In June it emerged that Tottenham Hotspur may become the ninth English Premier League club to come under foreign ownership, after it was revealed that a Dubaibased Middle East syndicate was ready to pursue the club in a £250m-plus bid.
The media spotlight surrounding takeovers of English clubs has exposed a worrying aspect, in that the future financial stability of many of these clubs has been potentially jeopardised by the debts taken on in order to finance these takeovers. From a legal standpoint, this raises a rather interesting predicament for directors on the board of a target company, in the sense that they must decide, when approached with a takeover offer, what is in the best interests of the company.
In making this decision, the board must, where the company is a public limited company, heed the Takeover Code, as well as observe its duties under common law (as now enshrined in statute, as discussed below).
Rules 3.1 and 25.1 of the Takeover Code, when read jointly, effectively state that the board must obtain competent independent advice on any offer and the substance of this advice must be made known to its shareholders. Additionally, the company must circulate to the company’s shareholders its own opinion on the offer. In light of these rules, the independent advisor and the company’s board itself would need to think carefully before supporting a proposed takeover which is substantially financed by loaned capital, as this could well be regarded as being contrary in many respects to the best interests of the company. This position somewhat reflects the common law duty which a company’s board is under irrespective of whether it is a public limited company. This duty requires the board to act in the best interests of the company by (when assessing the proposed offer) taking into account both existing and future shareholders, and therefore the short and long term interests of the company. Moreover, varying classes of the shareholders must be treated fairly, and the interests of creditors and employees must be considered.

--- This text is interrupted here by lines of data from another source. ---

Calculated properties

Compound, Case, Theory, in-plane transverse strain [%]
TaHfSe₄, "2D sheet, -2% uniaxial strain in its plane, at right angles to a shortest lattice vector", GGA-PBE, 0.402
Bi₄S₃Te₃, "2D sheet, +2% uniaxial strain in its plane, at right angles to a shortest lattice vector", GGA-PBEsol, -0.470
arsenic triselenide, "2D sheet, +1.2% uniaxial strain in its plane, at right angles to a shortest lattice vector", GGA-PBE, -0.168
Hg₆Si₂O₇, "2D sheet, +2.4% uniaxial strain along a shortest lattice vector", GGA-PBE, -0.874
VNbS4, "sheet, +1% uniaxial strain along a shortest lattice vector", GGA-PBE, -0.343
Sn₃Se₄S₂, "2D sheet, -2% uniaxial strain in its plane, at right angles to a shortest lattice vector", r2SCAN meta-GGA, 0.482
Ge₂PBr, "2D sheet, -2.4% uniaxial strain along a shortest lattice vector", GGA-PBE, 0.799
ReWS₄, "2D sheet, +2% uniaxial strain along a shortest lattice vector", r2SCAN meta-GGA, -1.051
WReS3Se, "sheet, -1.5% uniaxial strain in its plane, at right angles to a shortest lattice vector", GGA-PBE, 0.446
Ta₂PdS₅Se, "2D sheet, +1% uniaxial strain along a shortest lattice vector", GGA-PBEsol, -0.144
SnGeSeTe, "sheet, +2% uniaxial strain along a shortest lattice vector", rev-vdW-DF2, -1.568
ReMoSe₄, "2D sheet, +0.8% uniaxial strain in its plane, at right angles to a shortest lattice vector", GGA-PBE, -0.157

Recently, Liverpool FC were taken over by American duo Tom Hicks and George Gillett. The £218.9m takeover was financed by approximately £185m in loans. This echoes the American Malcolm Glazer’s 2005 £725m takeover of Manchester United PLC, which has left the club apparently owing £660m to the bank. It may appear to the outside observer that, in practice, the highest offering price prevails over the common law duty to act in the best interests of the company (as was discussed in the case of Heron International v Lord Grade  BCLC 244). But of course the decision involves a balancing act and it could nevertheless be argued, in appropriate circumstances, that by accepting the best priced offer, a board of directors is in fact acting in the best interests of the company.
What is clear however is that the law has put directors in a quandary when deciding what is in the best interests of their company. It is hoped that section 172 of the Companies Act 2006, which came into effect in October 2007, and which covers a director’s duty to promote the success of the company, will simplify this area of the law. Section 172 replaces the common law duty to act in good faith in the best interests of the company. A director is now required to act in the way he considers, in good faith, will be most likely to promote the success of the company for the benefit of its members as a whole. He must in doing so, have regard, amongst other things, to six factors, which for example include the likely consequences of any decision in the long term (e.g. the financial stability of a football club), the interests of the company’s employees and the need to act fairly as between members of the company.
Section 172 is still in its infancy, so it is difficult to predict whether it will in practice clarify the law for directors in this position. However, if the worrying culture of highly leveraged takeovers of English Premiership clubs continues, the laws of economics suggest that English football is on a very slippery slope indeed.